The face she shows me is a little sour,

Though sugar has never tasted sweeter.

Sugar would be bored by its own sweetness

If it ever came to know that sour flavor.


#1795: From Rumi's Kolliyaat-e Shams-e Tabrizi


I woke with a bitter taste in my mouth. I felt shame, regret and cynicism. None of these words yielded a first line but I noticed the sour in the line at the top of the index and also the she. This was it, then. My own face, surely, was showing itself "a little sour".

We currently live in an age of cynicism, a so-called "post-modern" time where everything is "deconstructed". The heroic and the hopeful have suffered a good deal of bad press as a consequence. There is certainly a sticky sentimentality that can adhere to our images of love especially.

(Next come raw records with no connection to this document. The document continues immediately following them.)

{"formula": "RuCo5Cu2", "sg": "Immm", "xc": "vdW-DF2", "remark": "doubtful: it includes the strain energy of another functional's geometry", "formation energy [eV per atom]": 0.20}
{"formula": "Pd2GdSiGe", "sg": "No. 63", "xc": "HSE06", "formation energy [eV per atom]": -0.99}
{"formula": "Pt2ScSi2", "sg": "No. 129", "xc": "r2SCAN", "formation energy [eV per atom]": -1.03}
{"formula": "ZnNiBe6", "sg": "No. 166", "xc": "PET-OMat-S (machine-learned potential)", "formation energy [eV per atom]": -0.09}
{"formula": "Ga3AgAu4Ca2", "sg": "No. 115", "xc": "HSE06", "remark": "doubtful: it includes the strain energy of another functional's geometry", "formation energy [eV per atom]": -0.49}
{"formula": "YSc3Rh4Te4", "sg": "P-43m", "xc": "r2SCAN", "formation energy [eV per atom]": -1.21}
{"formula": "Ga4Cu2P2Se3S", "sg": "No. 5", "xc": "HSE06", "formation energy [eV per atom]": -0.60}
{"formula": "CaB4", "sg": "No. 62", "xc": "MACE-MPA-0 (machine-learned potential)", "formation energy [eV per atom]": -0.24}
{"formula": "Ga5Al3P4As4", "sg": "No. 2", "xc": "LDA", "remark": "doubtful: it includes the strain energy of another functional's geometry", "formation energy [eV per atom]": -0.13}
{"formula": "Ga6Cd3Zn2LiBa3", "sg": "No. 5", "xc": "HSE06", "remark": "doubtful: it includes the strain energy of another functional's geometry", "formation energy [eV per atom]": -0.34}
{"formula": "Sn3Nb2S10", "sg": "No. 12", "case": "isolated sheet, 1 layer", "xc": "PET-MAD-S 1.6+D3(BJ) (machine-learned potential)", "formation energy [eV per atom]": -0.73}
{"formula": "CsRbTe3", "sg": "Cmc21", "xc": "PBEsol", "formation energy [eV per atom]": -0.73}
{"formula": "Al4In6P7NAs2", "sg": "No. 6", "xc": "PBEsol", "formation energy [eV per atom]": -0.25}
{"formula": "RhFeBaAs2", "sg": "No. 119", "xc": "HSE06", "remark": "doubtful: it includes the strain energy of another functional's geometry", "formation energy [eV per atom]": -0.53}
{"formula": "Sn2HgBi2", "sg": "P4/mbm", "xc": "r²SCAN+SOC", "formation energy [eV per atom]": 0.17}
{"formula": "CuZnRh3Lu3Mg", "sg": "No. 6", "xc": "BEEF-vdW", "remark": "doubtful: it includes the strain energy of another functional's geometry", "formation energy [eV per atom]": -0.63}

I wonder at Rumi's use of she here. This verse is just one among many that celebrate his love for Shams. He rarely directly laments the subsequent loss, the absence of his beloved. There is a joy of love that transcends both the ordinary joy and the bitterness of love. That transcendent joy is not sentimental like the first for it acknowledges and even honours sadness, sourness, the day-to-day realities of love.

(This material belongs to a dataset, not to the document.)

Calculated properties

Formula	Case	Functional	Remark	Energy of mixing from MoSe2 and MoS2 as such sheets [meV/atom]
Mo3Se2S4	sheet	r2SCAN+rVV10	doubtful: the cell and its end members may not have kept one structure	-2.062
Mo3SeS5	sheet	GGA-PBE	doubtful: the cell and its end members may not have kept one structure	-0.089
Mo$_{3}$Se$_{5}$S	2D slab	GGA-PBE	doubtful: the cell and its end members may not have kept one structure	0.033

I've been reading Erich Fromm's Greatness and Limitations of Freud's Thought and Rumi came up in this paragraph:
It is most important to note that Freud and his disciples usually speak of "object love" (in contrast to "narcissistic love") and of a "love-object" (meaning the person one loves). Is there really such a thing as a "love-object"? Does not the loved person cease to be an object, i.e., something outside and opposed to me (same root as in to object)? To speak of love-objects is to speak of having, with exclusion of any form of being; it is not different from a merchant speaking of capital investment. In the latter case capital is invested, in the former, libido. It is only logical that frequently in psychoanalytic literature one speaks of love as libidinous "investment" in an object. It takes the banality of a business culture to reduce the love of God, of men and women, of mankind to an investment; or the enthusiasm of a Rumi, Eckhart, Shakespeare, Schweitzer to show the smallness of the imagination of people whose class considers investment and profit to be the very meaning of life.

So love has a bad name: on the one hand an empty sentimentality and on the other a cynical exploitation. I'm not sure of love myself. I'm not sure I've ever known it, for I doubt I can ever have steered so accurately between the Scylla of sentimentality and Charybdis of cynicism.

One of my favourite fairy tales is The Water of Life from Andrew Lang's The Pink Fairy Book. In it, a heroine succeeds in rescuing her three brothers from a stoney spell (a result of cynicism or listening to voices of derision). She follows the instruction of a helpful giant to just keep going and not turn towards the mocking voices. She thus stays focussed on her task and reaches the summit of a mountain where lies the water of life (and the talking bird and the tree of beauty).

I invested libido into this story by applying coloured inks to the above illustration by H.J. Ford. The investment has paid off in that I recall the story in times of need and thereby find courage to stick to the task in hand. Perhaps the story returns to me readily because it is no longer outside of me. It is not even my story. Perhaps it is truer to say that I am the story.